Activity 1 =
Check these statements against the film text and answer yes or no for each, quoting the words that decide it: (a) John discovers that a kidney was missing. (b) When someone says something that makes John want to hurt them, his rule is to walk away. (c) John finds out who the killer is fairly early in the film.
Activity 2 =
Using the film text, explain in one or two sentences why John has a set of rules.

Reading text =
****

John recognises that he fits the McDonald Triad – the triad of sociopathy that, should there be two or more traits present, is said to be a predictor of later violent tendencies. John knows he is a sociopath, knows he could develop into a serial killer and has a set of rules to try and avoid the tendencies. For instance, if someone says something that makes him want to hurt them (something that happens as he is bullied) his rule is to smile and say something nice – actor Max Record doing a fine line in fake smiles with a dangerous edge. He also misses emotional clues – such as the interest fellow pupil Brooke (Lucy Lawton) offers him.

attack

So, John shows an interest in the grisly murder – finding a strange oil at the scene and discovering that a kidney was missing. As more murders are committed, with the same oil and other missing organs, John soon discovers the killer’s identity – this is not so much a spoiler as it occurs fairly early into the film. Suspecting the wrong guy, he follows as his suspect goes ice fishing with kindly neighbour Mr Crowley (Christopher Lloyd, The Haunting Hour: Grampires & House of Monsters). What he witnesses causes him to wet himself – Crowley's arm converts into something branch like, he kills the man, rips the victim’s lungs out and then his own and replaces them. His discarded organs dissolve into the black oil.

****

Data excerpt =
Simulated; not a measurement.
{"formula": "Ba6In2O", "space_group": "Fm-3m", "property": "electric field gradients and quadrupole couplings", "method": {"name": "r²SCAN", "program": "dft", "known_error": "In our tests on 74 crystals, none a known magnet or with a U, 83 quadrupole couplings lay typically 10% from the measured ones, but small ones can be far off, and in four salts with nearly degenerate d orbitals Fe's Mössbauer splittings were mostly 1.6 to 3 times too large."}, "notes": ["The gradients are for atoms at rest. Vzz is the tensor's principal value of largest size. A coupling is the size of eQVzz/h, for the isotope's tabulated quadrupole moment Q (Stone, IAEA, INDC(NDS)-0833, 2021).", "Spin–orbit coupling is left out, which can move the gradients at and beside In. In our tests it moved some heavy elements' by next to nothing, and Bi's in Bi₂Se₃ by over half.", "The gradients are those of the magnetic state, whose order, uneven filling of the orbitals or slight distortion can give a site a gradient or an asymmetry that the structure's symmetry forbids. Where it makes a site's atoms differ, the largest is given. An NQR line leaves out the hyperfine field of that order, which would split it.", "The remaining notes are on the crystal's structure and ground state.", "r²SCAN can give a metal moments that are too large, or that the real one lacks, and can choose the wrong order."], "caution": "Some of these results are doubtful; see the notes after them.", "values": {"sites": {"Ba": {"Vzz_1e21_V_per_m2": 0.1, "asymmetry": 0.0, "Vzz_axis": "along ⟨100⟩ (towards a neighbouring O)", "isotope": "137Ba", "quadrupole_coupling_size_MHz": 0.594, "highest_NQR_line_MHz": 0.297}, "In": {"Vzz_1e21_V_per_m2": 0.0}, "O": {"Vzz_1e21_V_per_m2": 0.0}}}, "structure": {"cell": {"a": 11.235}, "sites": [["Ba", "24e", 0.24, 0, 0], ["In", "8c", 0.25, 0.25, 0.25], ["O", "4a", 0, 0, 0]], "relaxed_in": "r²SCAN", "starting_structure": "a calculated one from the Alexandria database"}, "ground_state": {"method": "r²SCAN", "program": "dft", "energy_above_hull_meV_per_atom": 57, "magnetic_order": "ferromagnetic", "kind_of_order_is_decided_in_this_method": false}, "notes_on_the_results": {"notes": ["At Ba, a coarser mesh of k-points changes the gradient by 31%.", "Among the atoms of Ba, Vzz lies along 3 different directions.", "The remaining notes are on the crystal's structure and ground state.", "Another structure of this formula, one from Alexandria in space group P2_1/c, lies 32 meV per atom below the crystal.", "The magnetic order is undecided, since no order with opposed spins was tried."]}, "run_times": {"this_property": ["r²SCAN single point with electric field gradients, 2 runs (9 atoms, spin-polarised): 20 s (8×8×8 k-mesh) and 37 s (11×11×11 k-mesh) on 16 vCPUs (AMD EPYC)."]}}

****

Solution 1 =
(a) Yes: "discovering that a kidney was missing".
(b) No: "his rule is to smile and say something nice".
(c) Yes: "John soon discovers the killer’s identity – this is not so much a spoiler as it occurs fairly early into the film".

Solution 2 =
John knows he is a sociopath and could develop into a serial killer. He has the rules to try to avoid those tendencies.